Carriers are rapidly losing their power in today’s mobile ecosystem, and don’t seem entirely aware of that fact, according to a presentation made at the TM Forum Conference being held this week in Orlando, Fla. James Warner, a TM Forum VP, began his presentation by asking if carriers will become extinct and ended by asking the audience to vote on it.
Warner, much the way I did in an article earlier this week, highlighted how companies such as Google, Amazon and Apple have already stripped carriers of some of their power by setting up their own billing relationships with consumers, delivering GPS data outside of the carriers’ own data — even by building application stores. All the carriers are left with are their pipes and their relationships with a large number of consumers. He believes carriers needs to stop grasping at the past and move forward by acting as a broker among the various constituencies that want network access.
One possible solution involves a two-sided business model, as laid out by a Cisco executive at our NewTeeVee Live event last month. In it, the consumer pays the carrier in exchange for service, while a content or application provider pays the carrier for access to that consumer. I’m skeptical, but Warner said that in such a scenario, even if a carrier makes the decision to become a bit pipe, it doesn’t have to sacrifice revenue and margins.

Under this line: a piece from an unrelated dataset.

AlAu2Mg [P6_3/mmc] / r2SCAN meta-GGA / hyperbolic bandwidth: 0.00 eV / interband ε_2 averaged over 800–2500 nm: 16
Compound  System  Method  Mean La charge state from Bader partitioning, positive for electron loss [e]  Mean Hf charge state from Bader partitioning, positive for electron loss [e]  Mean Zr charge state from Bader partitioning, positive for electron loss [e]  Mean O charge state from Bader partitioning, positive for electron loss [e]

He pointed to AT&T’s Glen Lurie, who’s managing that company’s machine-to-machine business as a decision by a carrier to become a bit pipe. Delivering data to various end devices that a carrier doesn’t control can drive high margins and lots of revenue. For example, providing connectivity for an e-reader broadens AT&T’s subscriptions, but because the device can’t roam on the broader Internet, it doesn’t consume huge chunks of data.
Warner doesn’t think the carriers will become extinct, but does believe they will have to become more agile, learn to share and use their cash to move out ahead of the changing ecosystem. I think we’ll start to see more carriers trying to make this happen as early as next year.